[Mlir-commits] [mlir] [mlir][ControlFlow] Improve time complexity of RegionBranchOpInterface canonicalization patterns (PR #186114)

Fri Mar 13 05:31:18 PDT 2026

================
@@ -1006,39 +993,63 @@ struct RemoveDuplicateSuccessorInputUses : public RewritePattern {
       return getArgOrResultNumber(a) < getArgOrResultNumber(b);
     });
 
-    // Check every distinct pair of successor inputs for duplicates. Replace
-    // `input2` with `input1` if they are duplicates.
+    // Group inputs by their operand "signature" to find duplicates.
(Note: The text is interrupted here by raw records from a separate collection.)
| formula | symmetry | system | measured | theory | remark | result |
|---|---|---|---|---|---|---|
| GaInP2 | P-4m2 | P_In^0 center (site 1 of 2), 32 atoms per supercell | undoped Ga0.5In0.5P (alloy, F-43m): band gap = 1.98 eV | r2SCAN meta-GGA | doubtful: the cell, or its vacuum, may be too small for this result | calculated largest eigenvalue gap in the neighborhood of the Fermi level 0.591 eV; calculated occupied-unoccupied gap 0.591 eV |
| Hf4GeC2Bi | P-6m2 | Si substituting for Ge, 1 in 4 | - | r2SCAN meta-GGA | - | density of states within about 0.4 eV of the Fermi energy 0.401 states/eV per atom |
| Ta3NbRu2 | Amm2 | - | - | optB86b-vdW | - | ΔEf -0.2 eV atom⁻¹ |
| LiBaP | P-6m2 | (11-20) surface, 8.7 Å film | - | r2SCAN meta-GGA | - | EA 1.8 eV |
| Al3RhIr2 | P4/mmm | Va_Rh^0 center, 24-atom supercell, referenced to the pure elements | - | r2SCAN meta-GGA | - | E_form 2.2 eV |
| Pd2SeS3 | P21 | (100) surface plane, 17.3 Å thick | - | rev-vdW-DF2 | doubtful: it includes the strain energy of another functional's geometry | E_surf 0.7 J/m^2 |
| VAg2PO6 | C2/m | - | - | DFT (PBEsol) | - | average distance from V to its 2 nearest neighbors 1.673 Å |
| Ti3Mn3SiAs2 | P-62m | - | - | PBEsol+DMFT | - | largest persistent d-electron local moment in the paramagnet 1.471 μB; maximum equal-time d-shell moment 2.446 μB |
| kesterite SnZnCu2Se4 | - | I_Se center, 1-in-20 replacement | - | HSE06 hybrid DFT | doubtful: it includes the strain energy of another functional's geometry | substitution energy 1.3 eV |
| VMg2Br6 | C2/m | sheet, 1 layer thick | - | PBEsol+DMFT | - | largest persistent d-electron local moment in the paramagnet 2.990 μB; maximum equal-time d-shell moment 3.072 μB |
| GeAsSe | - | P_As center in a sheet, 1-in-12 replacement | - | r2SCAN meta-GGA | - | substitution energy 0.1 eV |
| Rb2PdPtO4 | Amm2 | - | - | SevenNet-l3i5 (machine-learned potential) | - | ΔEf -0.9 eV atom⁻¹ |
| Au3AgO4 | P-1 | - | - | r2SCAN meta-GGA | - | atomic volume 16 Å³ per atom |
| BiCdO3 | R3 | - | - | SevenNet-l3i5 (machine-learned potential) | - | arithmetic mean of the Voigt and Reuss shear moduli 30.42 GPa; Young's modulus E in the Hill approximation 82.39 GPa; C11 166.7 GPa; C12 99.12 GPa; C13 63.41 GPa; C33 105.2 GPa |
| Fe3MnHf4 | P4/mmm | - | - | r2SCAN meta-GGA | - | magnetic moment 0.0 μB per atom |
| ZrHfGe2O8 | Pm | Va_O^0 center (site 1 of 8), 24-atom supercell, referenced to the pure elements | - | LAK | doubtful: it includes the strain energy of another functional's geometry | E_form 5.2 eV |
| stannite CdCu2GeSe4 | - | Al_Ge center, 1-in-4 replacement | undoped CdCu2GeSe4 (stannite, I-42m): band gap = 1.29 eV (300 K, indirect) | HSE06 hybrid DFT | doubtful | calculated largest eigenvalue gap in the neighborhood of the Fermi level 0.956 eV |
| In5P2AsSb2 | I-4m2 | Pb_In center (next to 2 P and 2 Sb), 1-in-25 replacement | - | SOGGA11 | doubtful: the k-mesh, or the interpolation on it, may be too coarse | substitution energy 1.0 eV |
| Zr3SSe3Te2 | P3m1 | Sb_Te center (site 1 of 2), 1-in-8 replacement | - | DFT-LDA | doubtful: it includes the strain energy of another functional's geometry | substitution energy 1.3 eV |
| Y2Mg3Si3N8 | Pm | Va_Mg^0 center (site 2 of 2), 32-atom supercell, referenced to the pure elements | - | DFT-LDA | doubtful: it includes the strain energy of another functional's geometry | E_form 5.4 eV |
| SnInY4C2 | P-6m2 | Y_In^0 center, 32-atom supercell, referenced to the pure elements | - | DFT-LDA | doubtful: it includes the strain energy of another functional's geometry | E_form 0.4 eV |
| NaHS | R3m | (11-20) surface plane, 11.1 Å thick | - | DFT (PBEsol) | - | VBM depth below vacuum 5.5 eV |
| Zn2Mg2Ca3 | - | (100) film, film thickness ~11 Å, plane indexed on the ordered lattice | - | DFT-LDA | - | workfunction 3.3 eV |
| IrW3 | Pm-3n | - | - | OFR2 | - | density of states within about 0.4 eV of the Fermi energy 0.962 states/eV per atom |
| CuYbAs2 | P4/nmm | (100) surface plane, 9.7 Å thick | - | HSE06 hybrid DFT | - | calculated bandgap 0.0 eV |
| Ga4Fe | Im-3m | Va_Fe^0 center, Fe-rich case, periodic cell with 25 atoms | - | DFT (PBEsol) | - | E_form 1.2 eV |
| GaNaTe2 | C2/m | - | - | DFT (PBEsol) | - | density of states within about 0.4 eV of the Fermi energy 0.371 states/eV per atom |
| Sc4Ir3Ni | I4/mmm | Ru substituting for Ir (site 1 of 2), 1 in 12 | - | DFT (PBEsol) | - | density of states within about 0.4 eV of the Fermi energy 0.421 states/eV per atom |
| rutile MoO2 | - | - | formation enthalpy = -130 kcal/mol (tetragonal, TiO2 type, 298 K) | r2SCAN meta-GGA | - | ΔEf -2.0 eV atom⁻¹ |
| Sn2PbTe3 | Immm | (010) surface plane, 12.7 Å thick | - | SCAN | - | EA 3.6 eV |
| Al2Cu4NiTi | Pmmm | Ni_Al^0 center (next to 2 Al, 8 Cu and 2 Ti), 32-atom supercell, referenced to the pure elements | - | SevenNet-0 (machine-learned potential) | doubtful: it relaxed to a cell whose proportions differ from the given one's by over 8% | E_form -0.3 eV |
| AgMnTiS4 | Imma | Zr substituting for Ti, 1 in 4 | - | TM | - | density of states within about 0.4 eV of the Fermi energy 0.396 states/eV per atom; net spin magnetization integrated over the cell 0.002 μB; largest local magnetic moment (spin contribution) 3.286 μB |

Two
+    // successor inputs are duplicates if each predecessor (region branch point)
+    // forwards the same value for both. Let n = number of successor inputs and
+    // k = number of predecessors per input. Instead of comparing every pair of
+    // inputs (O(n² * k)), we build a signature for each input and group them
+    // via a std::map.
+    //
+    // A signature is a sorted list of (predecessor, forwarded value) pairs.
+    // Within each group, all but the first (canonical) input are replaced with
+    // the canonical one.
+    using SigEntry = std::pair<Operation *, Value>;
+    using Signature = SmallVector<SigEntry>;
+    auto sigEntryLess = [](const SigEntry &a, const SigEntry &b) {
+      if (a.first != b.first)
+        return a.first < b.first;
+      return a.second.getAsOpaquePointer() < b.second.getAsOpaquePointer();
+    };
+    // The map key is (signature, owner). Two inputs are duplicates only if they
+    // have the same signature AND the same owner (block or defining op). This
+    // ensures we track one canonical per owner group.
+    using MapKey = std::pair<Signature, void *>;
+    auto mapKeyLess = [&](const MapKey &a, const MapKey &b) {
+      if (a.second != b.second)
+        return a.second < b.second;
+      return std::lexicographical_compare(a.first.begin(), a.first.end(),
+                                          b.first.begin(), b.first.end(),
+                                          sigEntryLess);
+    };
+    std::map<MapKey, Value, decltype(mapKeyLess)> signatureToCanonical(
----------------
yangtetris wrote:

I chose `std::map` for two reasons:

1. Using `DenseMap` or `unordered_map` requires implementing a hash function for `SmallVector<std::pair<Operation *, Value>>`, which is slightly more complex (~10 extra lines) than providing a comparator.
2. In this scenario, _n_ is typically small, so the O(k log n) lookup cost of `std::map` is comparable to O(k) hashing — the constant factor of computing a hash can outweigh the log n factor. I benchmarked with n=60 and `std::map` was slightly faster than a hash map.

That said, both reasons are minor and I'm open to changing this. If you'd prefer to stay consistent with LLVM ADT, I can switch to SmallDenseMap. WDYT?

https://github.com/llvm/llvm-project/pull/186114